[Linux-cluster] Ext3/ext4 in a clustered environement

Fri Nov 4 18:05:34 UTC 2011

Hi !

We are curently using RHEL 6.1 with GFS2 file systems on top of 
fiber-channel stoarage for our cluster. All fs' are in lv's, with clvmd.

Our services are divided into directories. For exemple : 
/GFSVolume1/Service1, GFSVolume1/Service2, and so forth. Almost everuything 
the service needs to run is under those directories (apache, php 
executables, websites data, java servers, etc).

On some services, there are document directories that are huge, not that 
much in size (about 35 gigs), but in number of files, around one million. 
One service even has 3 data directories with that many files each.

It works pretty well for now, but when it comes to data update (via rsync) 
and backup (also via rsync), the node doing the rsync crawls to a stop, all 
16 logical cores are used at 100% system, and it sometimes freezes the file 
system for other services on other nodes.

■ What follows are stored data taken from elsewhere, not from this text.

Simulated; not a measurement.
{"formula": "Ra2AsCl", "space_group": "R-3m", "property": "effective masses", "method": {"name": "r²SCAN+rVV10 without spin–orbit coupling or phonons, as the bare bands' conductivity masses, averaged over each edge's carriers at 300 K", "program": "The DFT code and BoltzTraP2 26.3.1"}, "notes": ["A carrier's mass is the harmonic mean over directions.", "The distance to the next band is the least at one k-point, among the states within 0.1 eV of the edge.", "Spin–orbit coupling on its heavy atoms can change the masses markedly.", "Coordinates of k are in the reciprocal axes of the conventional cell.", "The remaining notes are on the crystal's structure and ground state.", "Nearly all the compounds of Ra from which the hull is built are copies of like elements' compounds, so a missing competing phase is likelier than usual.", "The gap in r²SCAN+rVV10 is typically 20 to 30% too narrow, by our tests."], "caution": "Some of these results are doubtful; see the notes after them.", "structure": {"cell": {"a": 4.881, "c": 22.823}, "sites": [["Ra", "6c", 0, 0, 0.2557], ["As", "3a", 0, 0, 0], ["Cl", "3b", 0, 0, 0.5]], "relaxed_in": "r²SCAN+rVV10", "starting_structure": "a guess, made by putting other elements into another crystal's structure, with its cell estimated from like compounds, by learned potentials and a fit to DFT's volumes"}, "values": {"electron_mass_mₑ": 0.47, "electron_masses_by_direction_mₑ": {"in the ab plane": 0.49, "along c": 0.45}, "electron_density_of_states_mass_mₑ": 1.1, "effective_density_of_conduction_states_at_300_K_per_cm3": 2.9e+19, "conduction_bottom_at": "zone-boundary point k = (0, 0.5, 1)", "distance_to_the_next_conduction_band_eV": 2.05, "hole_mass_mₑ": 4.6, "hole_masses_by_direction_mₑ": {"in the ab plane": 3.5, "along c": 14}, "hole_density_of_states_mass_mₑ": 12, "effective_density_of_valence_states_at_300_K_per_cm3": 1.1e+21, "valence_top_at": "zone-boundary point k = (0, 0.5, 1)", "distance_to_the_next_valence_band_eV": 0.0}, "ground_state": {"method": "r²SCAN+rVV10", "program": "dft", "energy_above_hull_meV_per_atom": 0, "magnetic_order": "none"}, "notes_on_the_results": {"on_the_method": {"known_error": "We have no test on bands as narrow as its holes', whose masses depend strongly on the functional, and whose real carriers often hop as small polarons, while in our tests the electrons' masses of 12 semiconductors were 8% off HSE06's."}}, "run_times": {"this_property": ["r²SCAN+rVV10 single point with band energies, 3 runs (4 atoms, 64 k-points): from 18 s (bands at 1 k-point) to 42 s (bands at 121 k-points) on 4 vCPUs (Intel Xeon), summing to 83 s.", "r²SCAN+rVV10 single point with band energies, 4 runs (4 atoms, 64 k-points): from 6 s (bands at 255 k-points) to 21 s (bands at 320 k-points) on 16 vCPUs, summing to 63 s.", "BoltzTraP2, band interpolation and Boltzmann transport (4 atoms, 3 bands, 668 irreducible k-points): 22 s on 4 vCPUs (AMD EPYC).", "Together these used 24 vCPU-minutes."]}}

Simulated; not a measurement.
{"series": "Adsorption of the compounds SiX4 on a free sheet of graphene, beyond DFT", "what_changes": "the ligands", "about": "These values are gathered from the members' own records, and the series may have further members that aren't given here. A pair of members is compared in the methods that have both. The methods disagree on it if two put it in opposite orders, each by more than any stated margin, and it's otherwise too close to tell if one is within that margin. Signs are counted likewise. A percentage is null where the mean size is within the margin. Agreement between methods doesn't show that they're right.", "quantities": [{"quantity": "adsorption energy, in eV", "methods_and_checks": ["Plane-wave PAW DFT, with one adsorbate in a periodic slab's cell. A learned potential proposed the poses, r²SCAN+rVV10 relaxed the best, and the other functionals took its lowest structure, which they relaxed again on metals and left as it was elsewhere, so another form may be lower in them. Each value is for the lowest structure found in which the adsorbate stays whole, counted from the clean slab and the free adsorbate, and is negative for binding. A member that reacted in every start has no such value, and is missing. Reactions weren't searched for and no barrier was calculated, so a member with no remark on a lower product may be only metastable too. Members can also differ in their cell, as each one's coverage shows, and unlike surfaces in their slab's thickness and in how fully they're ended. The methods beyond DFT are single points on r²SCAN+rVV10's structures. The RPA takes the whole slab and PBEsol's orbitals, and rSE adds renormalised single excitations. A CCSD(T)-corrected value is RPA+rSE's on the slab, or failing that r²SCAN+rVV10's, plus CCSD(T)'s difference from it on a capped cluster."], "members": [{"member": "SiH4", "note": "0.8 per nm²; no bond to the surface; in r²SCAN+rVV10 its class is unchecked against measurements; in RPA its class is unchecked against measurements", "RPA": -0.19, "r²SCAN+rVV10": -0.21, "rev-vdW-DF2": -0.21, "RPBE-D3": -0.2}, {"member": "SiCl4", "note": "0.8 per nm²; no bond to the surface; in r²SCAN+rVV10 its class is unchecked against measurements; in RPA its class is unchecked against measurements", "RPA": -0.36, "r²SCAN+rVV10": -0.38, "rev-vdW-DF2": -0.37, "RPBE-D3": -0.36}], "agreement": {"margin": 0.05, "all methods": {"on_each_member's_sign": {"agree": 2, "disagree": 0}, "on_each_pair's_order": {"agree": 1, "disagree": 0}}, "r²SCAN+rVV10 against RPA": {"on_each_member's_sign": {"agree": 2, "disagree": 0}, "on_each_pair's_order": {"agree": 1, "disagree": 0}, "mean_difference": -0.02, "mean_absolute_difference_as_percent_of_the_mean_size": 7.3, "mean_absolute_difference_in_changes_between_members_as_percent_of_their_mean_size": 0.0}, "rev-vdW-DF2 against RPA": {"on_each_member's_sign": {"agree": 2, "disagree": 0}, "on_each_pair's_order": {"agree": 1, "disagree": 0}, "mean_difference": -0.015, "mean_absolute_difference_as_percent_of_the_mean_size": 5.5, "mean_absolute_difference_in_changes_between_members_as_percent_of_their_mean_size": 5.9}, "RPBE-D3 against RPA": {"on_each_member's_sign": {"agree": 2, "disagree": 0}, "on_each_pair's_order": {"agree": 1, "disagree": 0}, "mean_difference": -0.005, "mean_absolute_difference_as_percent_of_the_mean_size": 1.8, "mean_absolute_difference_in_changes_between_members_as_percent_of_their_mean_size": 5.9}}}]}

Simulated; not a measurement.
{"formula": "Mg8RhPd2", "space_group": "Immm", "property": "plasma frequency and Fermi velocity", "method": {"name": "r²SCAN", "program": "The DFT code and BoltzTraP2 26.3.1", "known_error": "In our tests on 28 metals, its plasma frequencies missed the measured ones by 13% in the median and were mostly too high, most of all in the magnets Fe and FeSn, at 1.7 and 2.6 times the measured."}, "notes": ["BoltzTraP2 interpolated the bands from 1156 irreducible k-points. The sums over the Fermi surface are at 300 K, without spin–orbit coupling. The plasma frequency is Drude's, unscreened. All electrons are taken to have one mean free path λ, which isn't calculated. Correlations that make electrons heavier are left out."], "values": {"plasma_frequency_eV": 5.36, "rms_fermi_velocity_1e5_m_per_s": 7.2, "resistivity_times_mean_free_path_1e-16_ohm_m2": 13.0, "lowest_plasma_frequency_eV": 4.36, "highest_plasma_frequency_eV": 5.87, "resistivity_times_mean_free_path_along_best_axis_1e-16_ohm_m2": 11.2, "resistivity_times_mean_free_path_along_worst_axis_1e-16_ohm_m2": 18.5}, "structure": {"cell": {"a": 4.391, "b": 7.397, "c": 12.302}, "sites": [["Mg", "4g", 0, 0.3093, 0], ["Mg", "4i", 0, 0, 0.1392], ["Mg", "8l", 0, 0.2196, 0.3449], ["Rh", "2b", 0, 0.5, 0.5], ["Pd", "4j", 0.5, 0, 0.3018]], "relaxed_in": "r²SCAN", "starting_structure": "a calculated one from the Alexandria database"}, "ground_state": {"method": "r²SCAN", "program": "dft", "energy_above_hull_meV_per_atom": 23, "magnetic_order": "none"}, "notes_on_the_results": {"notes": ["The plasma frequency is 5.87 eV along a, 5.71 along b and 4.36 along c, with a root mean square of 5.36. On their own k-mesh, these sums have 0.38 states per eV and atom at the Fermi level.", "The resistivity times λ is 11.2 × 10⁻¹⁶ Ω m² along a, 11.5 along b and 18.5 along c, with a harmonic mean of 13.0."]}, "run_times": {"this_property": ["r²SCAN single point with band energies, 7 runs (11 atoms, 240 k-points): from 7 s (bands at 77 k-points) to 27 s (bands at 1,156 k-points) on 16 vCPUs (AMD EPYC), summing to 1.8 min.", "BoltzTraP2, band interpolation and Boltzmann transport, 4 runs (11 atoms, 7 bands): from 6 s (77 irreducible k-points) to 14 s (1,156 irreducible k-points) on 4 vCPUs (Intel Xeon), summing to 38 s.", "Together these used 32 vCPU-minutes."]}}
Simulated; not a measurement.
{"formula": "RbNaO", "space_group": "P4/nmm", "property": "elastic stiffness", "method": {"name": "r²SCAN, from the stresses under strains of about 1% with the atoms relaxed, at 0 K", "program": "dft", "known_error": "In our tests of r²SCAN on semiconductors and insulators without moments, the bulk modulus was typically 6% from the measured one (167 crystals), and the shear modulus 4%, mostly too high (57)."}, "notes": ["The constants are the independent ones, in Voigt's notation, with x along a and y in the plane of a and b.", "The first three moduli are a polycrystal's, as Hill's means of Reuss's and Voigt's bounds, and they give the sound speeds and the Debye temperature. The hydrostatic bulk modulus is a single crystal's, in the limit of zero pressure. The minimum conductivity is Cahill's estimate of what vibrations alone would carry in the same solid fully disordered, at high temperature, and isn't the crystal's.", "An elastically stable crystal can still have unstable vibrations.", "The remaining notes are on the crystal's structure and ground state.", "The gap in r²SCAN is typically 20 to 30% too narrow, by our tests."], "caution": "The crystal's structure or ground state is in some doubt; see the notes after the results.", "structure": {"origin_choice": 2, "cell": {"a": 4.05, "c": 6.498}, "sites": [["Rb", "2c", 0.25, 0.25, 0.357], ["Na", "2a", 0.75, 0.25, 0], ["O", "2c", 0.25, 0.25, 0.8063]], "relaxed_in": "r²SCAN", "starting_structure": "a calculated one from the Materials Project"}, "values": {"bulk_modulus_GPa": 40.2, "shear_modulus_GPa": 17.8, "young_modulus_GPa": 46.6, "poisson_ratio": 0.31, "elastically_stable": true, "elastic_constants_GPa": {"C11": 72.5, "C12": 16.4, "C13": 32.2, "C33": 55.4, "C44": 14.7, "C66": 24.6}, "density_g_per_cm3": 3.88, "hydrostatic_bulk_modulus_GPa": 40.2, "bulk_modulus_bounds_GPa": [40.2, 40.2], "shear_modulus_bounds_GPa": [16.8, 18.8], "universal_anisotropy_index": 0.57, "bulk_over_shear_modulus": 2.26, "young_moduli_along_x_y_z_GPa": [53.7, 53.7, 32.1], "linear_compressibilities_along_x_y_z_per_TPa": [8.14, 8.14, 8.59], "longitudinal_sound_speed_km_per_s": 4.06, "transverse_sound_speed_km_per_s": 2.14, "mean_sound_speed_km_per_s": 2.4, "debye_temperature_K": 273, "minimum_lattice_thermal_conductivity_W_per_m_K": 0.68}, "ground_state": {"method": "r²SCAN", "program": "dft", "energy_above_hull_meV_per_atom": 0, "magnetic_order": "none"}, "notes_on_the_results": {"notes": ["The remaining notes are on the crystal's structure and ground state.", "Learned potentials relaxed some other structures of this formula and put them higher, and DFT didn't calculate them, so one may still be lower."]}, "run_times": {"this_property": ["r²SCAN relaxation in a fixed cell for the elastic constants, 5 runs (6 atoms, 150 k-points): from 6 s (1 step) to 21 s (4 steps) on 4 vCPUs (AMD EPYC), summing to 68 s."]}}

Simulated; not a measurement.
{"formula": "Ca2MgPt4Sn3", "space_group": "P-4m2", "property": "plasma frequency and Fermi velocity", "method": {"name": "r²SCAN", "program": "The DFT code and BoltzTraP2 26.3.1", "known_error": "In our tests on 28 metals, its plasma frequencies missed the measured ones by 13% in the median and were mostly too high, most of all in the magnets Fe and FeSn, at 1.7 and 2.6 times the measured."}, "notes": ["BoltzTraP2 interpolated the bands from 1536 irreducible k-points. The sums over the Fermi surface are at 300 K, without spin–orbit coupling. The plasma frequency is Drude's, unscreened. All electrons are taken to have one mean free path λ, which isn't calculated. Correlations that make electrons heavier are left out."], "values": {"plasma_frequency_eV": 4.55, "rms_fermi_velocity_1e5_m_per_s": 5.86, "resistivity_times_mean_free_path_1e-16_ohm_m2": 14.5, "lowest_plasma_frequency_eV": 3.44, "highest_plasma_frequency_eV": 5.01, "resistivity_times_mean_free_path_along_best_axis_1e-16_ohm_m2": 11.7, "resistivity_times_mean_free_path_along_worst_axis_1e-16_ohm_m2": 27.2}, "structure": {"cell": {"a": 4.42, "c": 11.164}, "sites": [["Ca", "2g", 0, 0.5, 0.2551], ["Mg", "1a", 0, 0, 0], ["Pt", "1c", 0.5, 0.5, 0.5], ["Pt", "1d", 0, 0, 0.5], ["Pt", "2g", 0, 0.5, 0.8641], ["Sn", "1b", 0.5, 0.5, 0], ["Sn", "2g", 0, 0.5, 0.6314]], "relaxed_in": "r²SCAN", "starting_structure": "a calculated one from the Alexandria database"}, "ground_state": {"method": "r²SCAN", "program": "dft", "energy_above_hull_meV_per_atom": 74, "magnetic_order": "none"}, "notes_on_the_results": {"notes": ["The plasma frequency is 5.01 eV in the ab plane and 3.44 along c, with a root mean square of 4.55. On their own k-mesh, these sums have 0.50 states per eV and atom at the Fermi level.", "The resistivity times λ is 11.7 × 10⁻¹⁶ Ω m² in the ab plane and 27.2 along c, with a harmonic mean of 14.5."]}, "run_times": {"this_property": ["r²SCAN single point with band energies (10 atoms, 196 k-points, bands at 50 k-points): 45 s on 4 vCPUs (Intel Xeon).", "r²SCAN single point with band energies, 9 runs (10 atoms, 196 k-points): from 13 s (bands at 105 k-points) to 56 s (bands at 594 k-points) on 16 vCPUs, summing to 4.6 min.", "BoltzTraP2, band interpolation and Boltzmann transport, 5 runs (10 atoms, 9 bands): from 5 s (50 irreducible k-points) to 22 s (1,536 irreducible k-points) on 4 vCPUs (AMD EPYC), summing to 47 s.", "Together these used 80 vCPU-minutes."]}}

We've changed recently the way the rsync is done, we just to a rsync -nv to 
see what files would be transfered and transfer thos files manually. But 
it's still too much sometimes for the gfs.

In our case, nfs is not an option, there is a lot of is_file called that 
access this directory structure all the time, and the added latency of nfs 
is not viable.

So, I'm thinking of putting each of thos directories into a single ext4 
filesystem of about 100 gigs to speed up all of those process. Where those 
huge directories are used, they are used by one service and one service 
alone. So, I would do a file system in cluster.conf, something like :

<fs device="/dev/VGx/documentsA" force_unmount="1" fstype="ext4" 
mountpoint="/GFSVolume1/Service1/documentsA" name="documentsA" 
options="noatime,quota=off"/>

So, first, is this doable ?

Second, is this risky ? In the sens of that with force_unmont true, I assume 
that no other node would mount that filesystem before it is unmounted on the 
stopping service. I know that for some reason umount could hang, but it's 
not likely since this data is mostly read-only. In that case the service 
would be failed and need to be manually restarted. What would be the 
consequence if the filesystem happens to be mounted on 2 nodes ?

One could add self_fence="1" to the fs line, so that even if it fails, it 
will self-fence the node to force the umount. But I'm not there yet.

Third, I've been told that it's not recommended to mount a file system like 
this "on top" of another clustered fs. Why is that ? I suppose I'll have to 
mount under /mnt/something and symlink to that.

Thanks for any insights.